When he set an example, resisting the American military industrial complex, Muhammad Ali gave me and literally thousands of other young Black men my age the courage to become Conscientious Objectors from U.S. military service during the Vietnam era.
“Man, I ain’t got no quarrel with them Viet Cong,” Ali said, literally speaking for all of us not yet conscripted into active service in the conflict. “My enemy is you,” he said to Whites who challenged his stand. Then, he was denounced by sportswriters and others, even other Black folks, who famously refused to recognize his Islamic name.

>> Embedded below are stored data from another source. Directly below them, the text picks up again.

Calculated properties

* Ni2 Se3 Te1 in Pm: LDA (remark: doubtful: it includes the strain energy of another functional's geometry) energy relative to the ordered R-3m structure -55.06 meV per atom
* N1 V1 in I4_1md: r2SCAN0 V/N 8.3 Å³ per atom [experimental value: N1 V1 (Fm-3m): volume = 8.77 Å³/atom (diffraction)]
* Sc3Cu2Li in P4/mmm: PET-OMAD-S (machine-learned potential) bulk elastic modulus 54 GPa
* CrMoIr2 in P2/m, on the lattice of CrFeIr2: PBEsol optical reflectivity at a wavelength of 589 nm 61.44 %, refractive index at a wavelength of 589 nm 5.182, extinction coefficient k at 589 nm 3.942, refractive index at a wavelength of 193 nm 1.304, extinction coefficient k at 193 nm 3.062
* Ag1 Ir2 Mo4 Pt1 in Pmm2, biaxially strained by +2.25% in the (001) plane, cell otherwise fixed: r2SCAN avg. NN distance rNN 2.787 angstrom, shortest Mo–neighbor distance in the first coordination shell 2.754 angstrom, distance from Mo to its farthest first-shell neighbor 2.898 angstrom
* Mg6SSeTe4 in P3m1, +2.25% shear strain between [0001] and [11-20]: SCAN0 calculated minimum direct band gap 3.627 eV
* TaW2Mo8 in C2/m: r2SCAN+rVV10 calculated band gap 0.00 eV
* Sn6Ge5Si in P3m1, -1.6% biaxial strain in the (0001) plane: HSE06 density of states within about 0.4 eV of the Fermi energy 0.128 states/eV per atom
* Pb4CdTe5 in I4/mmm, +2% biaxial strain in the (001) plane: HSE06 V/N 34.6 Å³ per atom
* Pt3Ni3Cd2 in Pmmm: MACE-MPA-0 (machine-learned potential) V/N 14.9 Å³ per atom
* Cu1 Mg4 Pd3 in R-3m: optPBE-vdW density of states within about 0.2 eV of the Fermi energy 0.365 states/eV per atom
* Cr1 F6 Mo1 in R-3: PBEsol net magnetic moment μ 0.75 Bohr magnetons per atom
* C4H4N8 in P2_1/c, under 1 GPa pressure: HSE06+D3 calculated minimum direct band gap 3.570 eV
* Rh2 Si2 Sr1 in I4/mmm: PBEsol V/N 17.4 Å³ per atom
* Ag6 Hf3 Ti1 Zr2 in Cmm2: HSE06 V/N 19.3 Å³ per atom
* Au1 In1 S2 in P4_2/m, -0.5% biaxial strain parallel to (001): LAK me* 1.39 m_0
* NbTa2VC3 in R3m: PBEsol V/N 11.5 Å³ per atom
* TiSn3S8 in P3m1: r2SCAN+D3(BJ) V/N 22.2 Å³ per atom
* Mg3 Mn1 O4 in Pmmm, +1.6% biaxial strain parallel to (010): r2SCAN V/N 9.9 Å³ per atom
* InSb3STe5 in Cm: LDA (remark: doubtful: it includes the strain energy of another functional's geometry) formation enthalpy -0.16 eV atom⁻¹
* Ba4Pd in Pm-3m, on the lattice of Ba4Ni: HSE06 νH 0.273, longitudinal sound speed in the polycrystalline material 2.597 km s⁻¹, transverse wave speed cT in a polycrystalline solid 1.452 km s⁻¹, Debye temperature from elastic wave velocities 128.9 K
* W in Im-3m, uniaxial [110] strain of -1.5%, laterally clamped: TM density of states within about 0.2 eV of the Fermi energy 0.421 states/eV per atom, mean Fermi velocity ⟨vF⟩ 8.110 10⁵ m/s, strain energy 6.851 meV per atom, longitudinal stress in uniaxial tension (+) or compression (−) -8.999 GPa
* Cu3 La4 Rh1 in Pmm2: r2SCAN wavenumber of the lowest-lying optical phonon at the Brillouin zone centre (negative if imaginary) 29.37 1/cm
* Al5 Mn2 Zr1 in I4/mmm: r2SCAN net magnetic moment μ 0.00 Bohr magnetons per atom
MgZnSSe [No. 123] by PBEsol => formation energy from the elements -0.92 eV per atom
Zn$_2$SnO$_4$ [No. 122] by HSE06 => formation energy from the elements -1.47 eV per atom
Li5H4F [R-3m] by SCAN (remark: doubtful: it includes the strain energy of another functional's geometry) => formation energy from the elements -1.05 eV per atom
Te2As2S [R-3m] by r2SCAN+D3(BJ) => formation energy from the elements -0.05 eV per atom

Simulation summary

hybrid DFT (HSE06) predicts that the point defect Ge_Zn (site 2 of 3) in 6H-ZnS in No. 186 (substitution level 1/18) has a lattice parameter a of 3.856 angstrom, a lattice constant c of 18.97 angstrom, an average nearest-neighbor distance at the 4-coordinate dopant site of 2.581 angstrom and a volumetric strain based on volume per atom of 1.957 %.
MS2 gives a MgCu₂Se₂(101̄1) slab in No. 166 (film thickness 10.0 Å) a calculated electronic band gap of 0.60 eV.
r2SCAN+D3(BJ) gives a neutral Pt-on-Se antisite (site 1 of 4) in SnPt3Se8 in P-3m1 (36-atom cell) a mean outward NN displacement Δr around the defect of -0.089 angstrom and a maximum host-atom displacement of 0.238 angstrom.
DFT (r2SCAN) predicts that a neutral In vacancy (site 4 of 6) in In3N2As in Cm (36-atom cell) has a mean outward NN displacement Δr around the defect of 0.325 angstrom and a maximum host-atom displacement of 0.375 angstrom.
r2SCAN+SOC gives a Sc₃Pt₂In(101) slab in No. 123 (film thickness 12.6 Å) an electronic density of states near the Fermi level (within about 0.2 eV) of 0.546 states/eV per atom.
DFT (PBEsol) predicts that the point defect Hg_Ga in Mg₃Ga in No. 59 (substitution level 1/8) has an electronic density of states near the Fermi level (within about 0.4 eV) of 0.389 states/eV per atom.
DFT (PBEsol) gives AlBiV₂O₈ in No. 2 a volume per atom of 11.2 Å³ per atom.
SCAN+rVV10 gives MgSb₂F₈ in No. 12 (remark: doubtful) a hole effective mass m_h* harmonically averaged over directions of 3.195 m₀.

The Nation of Islam community, the Black community, stood by our hero.
People the world over and especially Americans may love him now, but he was once the most reviled athlete in America. This ugly, hostile treatment went on for at least five years.
In 1967, one writer likened Ali to “those unwashed punks who picket and demonstrate,” and another demanded that “boxing should throw Clay out on his inflated head.”
“I am the brother of more than 600 million followers of Allah. You are living in the last days of hell in this country,” Ali told the Howard students according to an account in the prize-winning TV documentary “Eyes on the Prize.”
Even as he soared, he had to fight for his dignity. “What’s my name?” the Black Muslim would demand, until all his detractors surrendered to the power of his name—Muhammad Ali.
This all took place during tense times in the United States. Black Muslims, Black Power, Black hairstyles, Black fashion, Black culture, Black, black, black, black black. All of that rushing to the foreground in this country and in the world. Muhammad Ali never blinked once.
There was discontent everywhere when Muhammad Ali faced his greatest tests. This country was fighting a war in Asia and opposition to the war and to draft which supplied the war’s human cannon fodder was spreading like wildfire. Muhammad Ali became the plain spoken, consensus spokesman for that opposition among all Americans.
By the way, the opposition to war is fundamental to Mr. Muhammad’s teaching. It’s part of “What The Muslims Want. What The Muslims Believe.” Point No. 10: “We believe that we who declare ourselves to be righteous Muslims, should not participate in wars which take the lives of humans.” Our champion Muhammad Ali stood up on belief in that principle, and Allah blessed him to be the winner.
During World War II, Mr. Muhammad and dozens of his followers had been imprisoned for refusing to fight against Japan. Like those who had gone on before him in the N.O.I., Ali declared he would suffer any punishment rather than betray the principles of his religion. It’s not exaggeration to say that Muhammad Ali was not alone when it came to integrity in the Nation of Islam. In those days there were surely thousands of men all over the country in mosques and temples who also had that same courage, that same dedication to the upliftment of Black people, that same integrity, that same opposition to war.
As long as the Honorable Elijah Muhammad was still present among us, leading the Nation, Muhammad Ali was a loyal helper, even heading a month-long delegation of Muslim dignitaries including Mr. Muhammad’s younger brother Jam Muhammad, Minister Louis Farrakhan, even boxing promoter Don King and heavyweight contender Larry Holmes, in November 1974 as guests of Jamaican President Michael Manley.
The trip was the subject of frontpage feature treatment in Muhammad Speaks newspaper.
The banner headline covered a panoramic-like photograph: “Islam in Jamaica” the headline read.
When Ali first stood he was a young man. He had a great deal to lose, yet he risked it all. In the end, our champion was made to prevail, and we all—the F.O.I., the followers of the Honorable Elijah Muhammad, the Black community, indeed the entire American community—prevailed with him. We love our hero madly. He was our Champion who knew when not to fight.
(Askia Muhammad is a past editor of the Muhammad Speaks newspaper and The Final Call newspaper.)